Goal of the exercise: Please find all lines containing "adsorbates" in the listing below and copy them.

Segment Open

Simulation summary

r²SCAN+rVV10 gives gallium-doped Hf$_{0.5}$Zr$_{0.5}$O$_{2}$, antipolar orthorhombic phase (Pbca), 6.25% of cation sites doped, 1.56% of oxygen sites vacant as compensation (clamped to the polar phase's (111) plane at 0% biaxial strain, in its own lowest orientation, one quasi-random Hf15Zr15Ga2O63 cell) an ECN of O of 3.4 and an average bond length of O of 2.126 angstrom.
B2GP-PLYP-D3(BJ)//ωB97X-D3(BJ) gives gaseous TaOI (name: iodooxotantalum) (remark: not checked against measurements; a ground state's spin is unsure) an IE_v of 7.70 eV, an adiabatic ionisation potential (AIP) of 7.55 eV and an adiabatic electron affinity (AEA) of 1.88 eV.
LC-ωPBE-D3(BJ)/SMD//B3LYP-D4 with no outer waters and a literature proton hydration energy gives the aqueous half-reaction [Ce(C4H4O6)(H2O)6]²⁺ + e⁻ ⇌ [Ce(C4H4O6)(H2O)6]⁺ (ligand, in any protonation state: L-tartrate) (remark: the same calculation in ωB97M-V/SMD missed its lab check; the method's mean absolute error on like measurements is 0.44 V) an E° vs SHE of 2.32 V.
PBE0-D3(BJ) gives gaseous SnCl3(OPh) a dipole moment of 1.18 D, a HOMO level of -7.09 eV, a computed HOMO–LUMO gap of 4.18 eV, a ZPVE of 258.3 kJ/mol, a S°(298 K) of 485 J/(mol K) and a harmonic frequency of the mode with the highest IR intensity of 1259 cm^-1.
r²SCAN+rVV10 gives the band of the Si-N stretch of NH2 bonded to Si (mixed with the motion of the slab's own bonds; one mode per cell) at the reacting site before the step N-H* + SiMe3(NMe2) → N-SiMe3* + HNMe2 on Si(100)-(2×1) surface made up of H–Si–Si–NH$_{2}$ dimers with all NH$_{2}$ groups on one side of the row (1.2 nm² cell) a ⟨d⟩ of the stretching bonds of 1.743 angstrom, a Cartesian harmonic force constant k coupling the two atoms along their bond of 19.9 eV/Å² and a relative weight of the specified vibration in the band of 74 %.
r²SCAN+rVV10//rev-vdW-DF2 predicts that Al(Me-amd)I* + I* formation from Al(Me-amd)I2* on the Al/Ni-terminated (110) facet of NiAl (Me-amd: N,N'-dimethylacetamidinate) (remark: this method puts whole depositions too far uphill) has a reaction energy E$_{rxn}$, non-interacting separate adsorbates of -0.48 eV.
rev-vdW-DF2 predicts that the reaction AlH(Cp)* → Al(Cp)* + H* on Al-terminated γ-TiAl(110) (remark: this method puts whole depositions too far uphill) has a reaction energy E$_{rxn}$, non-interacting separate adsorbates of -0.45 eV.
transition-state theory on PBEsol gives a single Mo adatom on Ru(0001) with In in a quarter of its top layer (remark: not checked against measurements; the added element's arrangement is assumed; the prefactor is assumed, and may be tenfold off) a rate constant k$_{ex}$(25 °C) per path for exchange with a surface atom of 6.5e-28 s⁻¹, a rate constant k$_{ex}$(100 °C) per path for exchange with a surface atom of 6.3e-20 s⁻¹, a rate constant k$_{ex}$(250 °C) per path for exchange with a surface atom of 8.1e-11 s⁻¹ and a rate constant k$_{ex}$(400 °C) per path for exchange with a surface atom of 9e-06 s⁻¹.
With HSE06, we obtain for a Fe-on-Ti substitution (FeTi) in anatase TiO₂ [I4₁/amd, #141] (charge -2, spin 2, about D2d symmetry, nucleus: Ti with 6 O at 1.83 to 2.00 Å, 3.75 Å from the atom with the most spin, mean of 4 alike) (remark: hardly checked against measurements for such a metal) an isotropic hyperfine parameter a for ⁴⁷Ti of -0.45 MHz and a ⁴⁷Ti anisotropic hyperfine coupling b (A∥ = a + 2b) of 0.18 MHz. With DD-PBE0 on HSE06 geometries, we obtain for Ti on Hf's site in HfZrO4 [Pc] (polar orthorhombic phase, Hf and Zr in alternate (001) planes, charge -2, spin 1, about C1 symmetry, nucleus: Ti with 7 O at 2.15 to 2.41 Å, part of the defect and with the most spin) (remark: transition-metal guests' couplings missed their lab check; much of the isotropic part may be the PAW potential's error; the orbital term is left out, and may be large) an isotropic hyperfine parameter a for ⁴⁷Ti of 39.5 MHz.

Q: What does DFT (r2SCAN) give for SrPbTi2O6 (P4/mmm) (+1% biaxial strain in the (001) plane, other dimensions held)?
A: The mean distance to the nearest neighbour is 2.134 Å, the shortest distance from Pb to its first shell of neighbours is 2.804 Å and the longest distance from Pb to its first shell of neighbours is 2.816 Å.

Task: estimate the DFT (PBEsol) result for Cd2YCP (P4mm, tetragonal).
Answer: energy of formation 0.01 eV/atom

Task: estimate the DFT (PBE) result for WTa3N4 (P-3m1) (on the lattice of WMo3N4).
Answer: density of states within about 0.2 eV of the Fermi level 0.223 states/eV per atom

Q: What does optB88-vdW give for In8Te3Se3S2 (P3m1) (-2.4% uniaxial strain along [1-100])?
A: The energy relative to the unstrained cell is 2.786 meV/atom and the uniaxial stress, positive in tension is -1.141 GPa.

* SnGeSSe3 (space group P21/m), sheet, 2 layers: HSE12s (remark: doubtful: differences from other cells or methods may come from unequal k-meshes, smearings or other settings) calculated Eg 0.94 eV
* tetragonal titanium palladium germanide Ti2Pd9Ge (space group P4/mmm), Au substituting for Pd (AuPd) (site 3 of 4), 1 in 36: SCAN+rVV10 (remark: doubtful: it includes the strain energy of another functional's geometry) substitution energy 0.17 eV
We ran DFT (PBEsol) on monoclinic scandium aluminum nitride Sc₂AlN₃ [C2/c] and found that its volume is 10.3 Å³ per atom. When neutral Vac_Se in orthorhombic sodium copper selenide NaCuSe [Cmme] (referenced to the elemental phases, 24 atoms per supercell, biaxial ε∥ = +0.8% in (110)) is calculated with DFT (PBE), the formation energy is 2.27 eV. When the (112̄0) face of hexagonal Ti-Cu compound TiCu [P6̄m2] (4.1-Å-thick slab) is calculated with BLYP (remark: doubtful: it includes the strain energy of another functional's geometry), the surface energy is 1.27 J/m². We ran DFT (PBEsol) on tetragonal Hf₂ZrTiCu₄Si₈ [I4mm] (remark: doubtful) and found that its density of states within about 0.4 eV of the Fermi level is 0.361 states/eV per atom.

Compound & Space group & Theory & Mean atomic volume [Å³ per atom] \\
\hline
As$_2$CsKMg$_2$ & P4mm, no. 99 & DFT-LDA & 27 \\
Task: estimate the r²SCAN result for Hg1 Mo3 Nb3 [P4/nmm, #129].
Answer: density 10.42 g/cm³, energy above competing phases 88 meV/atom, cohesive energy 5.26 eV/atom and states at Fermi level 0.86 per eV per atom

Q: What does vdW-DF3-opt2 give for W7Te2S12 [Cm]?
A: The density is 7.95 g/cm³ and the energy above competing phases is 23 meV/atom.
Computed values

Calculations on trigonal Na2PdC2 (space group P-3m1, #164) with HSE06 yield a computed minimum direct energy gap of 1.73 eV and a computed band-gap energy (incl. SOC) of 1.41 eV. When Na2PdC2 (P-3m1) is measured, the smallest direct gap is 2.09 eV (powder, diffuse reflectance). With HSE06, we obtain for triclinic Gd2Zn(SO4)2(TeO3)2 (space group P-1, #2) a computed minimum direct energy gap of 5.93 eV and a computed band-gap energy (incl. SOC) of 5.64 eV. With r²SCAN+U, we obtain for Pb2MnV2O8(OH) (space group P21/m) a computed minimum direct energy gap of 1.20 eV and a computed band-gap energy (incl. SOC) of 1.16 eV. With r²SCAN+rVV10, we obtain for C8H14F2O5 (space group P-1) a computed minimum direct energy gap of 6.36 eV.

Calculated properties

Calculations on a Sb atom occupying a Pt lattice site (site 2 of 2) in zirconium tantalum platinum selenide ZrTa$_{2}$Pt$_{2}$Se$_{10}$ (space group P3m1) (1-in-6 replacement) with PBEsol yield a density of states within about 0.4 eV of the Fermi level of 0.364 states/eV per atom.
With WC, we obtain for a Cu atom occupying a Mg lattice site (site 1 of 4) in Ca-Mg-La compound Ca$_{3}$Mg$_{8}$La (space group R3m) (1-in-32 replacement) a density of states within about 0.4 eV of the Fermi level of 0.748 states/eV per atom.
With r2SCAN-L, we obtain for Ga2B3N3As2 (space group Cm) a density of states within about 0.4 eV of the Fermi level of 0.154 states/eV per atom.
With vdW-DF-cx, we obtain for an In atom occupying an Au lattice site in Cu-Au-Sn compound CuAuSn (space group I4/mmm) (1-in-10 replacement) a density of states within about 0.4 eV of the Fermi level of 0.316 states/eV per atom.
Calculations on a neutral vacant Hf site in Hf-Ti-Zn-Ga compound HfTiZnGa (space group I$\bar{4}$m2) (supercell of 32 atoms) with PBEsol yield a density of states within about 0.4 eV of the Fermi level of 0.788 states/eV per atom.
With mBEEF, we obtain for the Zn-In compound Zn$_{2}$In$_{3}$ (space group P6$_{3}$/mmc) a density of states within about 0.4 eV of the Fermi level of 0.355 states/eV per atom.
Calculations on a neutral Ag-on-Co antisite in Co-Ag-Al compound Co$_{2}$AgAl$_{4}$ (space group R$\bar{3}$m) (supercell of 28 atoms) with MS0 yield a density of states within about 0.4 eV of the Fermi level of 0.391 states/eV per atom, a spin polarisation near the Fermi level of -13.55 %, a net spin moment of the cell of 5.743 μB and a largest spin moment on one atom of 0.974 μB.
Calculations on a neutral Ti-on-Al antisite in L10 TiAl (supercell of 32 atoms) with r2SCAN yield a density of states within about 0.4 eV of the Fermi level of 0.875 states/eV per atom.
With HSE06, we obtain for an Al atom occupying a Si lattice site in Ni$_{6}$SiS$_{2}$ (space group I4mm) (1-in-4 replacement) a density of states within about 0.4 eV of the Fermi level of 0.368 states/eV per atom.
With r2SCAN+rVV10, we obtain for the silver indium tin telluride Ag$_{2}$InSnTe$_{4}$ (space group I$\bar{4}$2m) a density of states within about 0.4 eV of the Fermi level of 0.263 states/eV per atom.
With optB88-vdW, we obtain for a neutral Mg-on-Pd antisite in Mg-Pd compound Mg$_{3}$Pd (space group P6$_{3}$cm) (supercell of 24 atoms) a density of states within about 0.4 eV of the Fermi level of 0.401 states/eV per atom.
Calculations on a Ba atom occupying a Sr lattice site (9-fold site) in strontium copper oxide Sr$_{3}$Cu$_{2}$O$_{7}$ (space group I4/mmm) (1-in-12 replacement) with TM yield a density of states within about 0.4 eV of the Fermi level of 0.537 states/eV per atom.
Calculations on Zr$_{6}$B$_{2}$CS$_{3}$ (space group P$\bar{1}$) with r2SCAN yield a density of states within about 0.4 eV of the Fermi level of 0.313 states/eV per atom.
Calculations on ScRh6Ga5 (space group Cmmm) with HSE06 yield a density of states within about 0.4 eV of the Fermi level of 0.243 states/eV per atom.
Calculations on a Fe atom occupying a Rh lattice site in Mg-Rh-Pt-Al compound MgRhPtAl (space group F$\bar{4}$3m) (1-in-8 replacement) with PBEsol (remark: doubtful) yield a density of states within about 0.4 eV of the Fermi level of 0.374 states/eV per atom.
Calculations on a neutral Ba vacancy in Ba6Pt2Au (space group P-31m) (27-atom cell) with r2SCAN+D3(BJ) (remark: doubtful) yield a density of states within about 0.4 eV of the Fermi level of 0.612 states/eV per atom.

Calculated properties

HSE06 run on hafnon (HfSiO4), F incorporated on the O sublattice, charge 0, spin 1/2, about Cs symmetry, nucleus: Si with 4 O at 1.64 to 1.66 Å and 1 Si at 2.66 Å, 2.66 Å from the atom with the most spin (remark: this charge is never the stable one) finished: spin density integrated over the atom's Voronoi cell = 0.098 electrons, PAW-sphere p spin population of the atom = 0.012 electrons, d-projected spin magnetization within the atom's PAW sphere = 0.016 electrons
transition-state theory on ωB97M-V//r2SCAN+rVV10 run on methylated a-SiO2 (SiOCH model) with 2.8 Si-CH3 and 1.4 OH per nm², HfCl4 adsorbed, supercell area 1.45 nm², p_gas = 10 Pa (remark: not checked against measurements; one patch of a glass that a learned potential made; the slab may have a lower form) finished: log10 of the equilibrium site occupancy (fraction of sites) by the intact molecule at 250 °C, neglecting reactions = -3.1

Segment Closed

Completed exercise:
r²SCAN+rVV10//rev-vdW-DF2 predicts that Al(Me-amd)I* + I* formation from Al(Me-amd)I2* on the Al/Ni-terminated (110) facet of NiAl (Me-amd: N,N'-dimethylacetamidinate) (remark: this method puts whole depositions too far uphill) has a reaction energy E$_{rxn}$, non-interacting separate adsorbates of -0.48 eV.
rev-vdW-DF2 predicts that the reaction AlH(Cp)* → Al(Cp)* + H* on Al-terminated γ-TiAl(110) (remark: this method puts whole depositions too far uphill) has a reaction energy E$_{rxn}$, non-interacting separate adsorbates of -0.45 eV.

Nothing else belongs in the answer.